• _Assignment_:
Read the data and repeat it in full, exactly.

Stored items
============
Computed values

DFT (PBEsol) run on monoclinic Cs2KRbS6 in Cm finished: unit-cell parameter a = 10.24 Å, cell parameter along the b axis = 7.630 Å, c lattice constant = 7.750 Å, mass density = 3.197 g/cm3, mean nearest-neighbour distance = 2.569 Å, conventional unit-cell parameter β = 90.33 °
PET-MAD-S 1.6 (machine-learned potential) run on tetragonal Ti2TaWN2 in P4mm (remark: without LO-TO splitting) finished: highest-frequency Γ mode without LO–TO splitting = 556 cm⁻¹
PBE+D3(BJ) run on BiSb3Se3Te3 in Pm, sheet, 2 layers finished: cleavage energy = 0.44 J m-2
DFT (PBEsol) run on BeFeNiSi in F-43m, (110) surface, 3.8 Å film (remark: doubtful) finished: near-Fermi-level density of states (DOS, window half-width ≈ 0.2 eV) = 0.967 states/eV per atom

{"formula": "InGaN₂", "sg": "Pmc2₁, No. 26", "xc": "HSE06@PBE", "computed band gap [eV]": 1.57, "experiment": "In0.5Ga0.5N (alloy, wurtzite, P63mc): band gap = 1.75 eV (film, 295 K, optical absorption)"}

First-principles data

According to r²SCAN, ScGa2AlO6 [R3, rhombohedral] has an E_form of -2.79 eV per atom.
According to r²SCAN, PtNi3GeSi3 [Pm, monoclinic] (+1% uniaxial strain along [100]) has an atomic volume of 13.1 Å^3/atom.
============
• _Solution for this problem_:
Computed values

DFT (PBEsol) run on monoclinic Cs2KRbS6 in Cm finished: unit-cell parameter a = 10.24 Å, cell parameter along the b axis = 7.630 Å, c lattice constant = 7.750 Å, mass density = 3.197 g/cm3, mean nearest-neighbour distance = 2.569 Å, conventional unit-cell parameter β = 90.33 °
PET-MAD-S 1.6 (machine-learned potential) run on tetragonal Ti2TaWN2 in P4mm (remark: without LO-TO splitting) finished: highest-frequency Γ mode without LO–TO splitting = 556 cm⁻¹
PBE+D3(BJ) run on BiSb3Se3Te3 in Pm, sheet, 2 layers finished: cleavage energy = 0.44 J m-2
DFT (PBEsol) run on BeFeNiSi in F-43m, (110) surface, 3.8 Å film (remark: doubtful) finished: near-Fermi-level density of states (DOS, window half-width ≈ 0.2 eV) = 0.967 states/eV per atom

{"formula": "InGaN₂", "sg": "Pmc2₁, No. 26", "xc": "HSE06@PBE", "computed band gap [eV]": 1.57, "experiment": "In0.5Ga0.5N (alloy, wurtzite, P63mc): band gap = 1.75 eV (film, 295 K, optical absorption)"}

First-principles data

According to r²SCAN, ScGa2AlO6 [R3, rhombohedral] has an E_form of -2.79 eV per atom.
According to r²SCAN, PtNi3GeSi3 [Pm, monoclinic] (+1% uniaxial strain along [100]) has an atomic volume of 13.1 Å^3/atom.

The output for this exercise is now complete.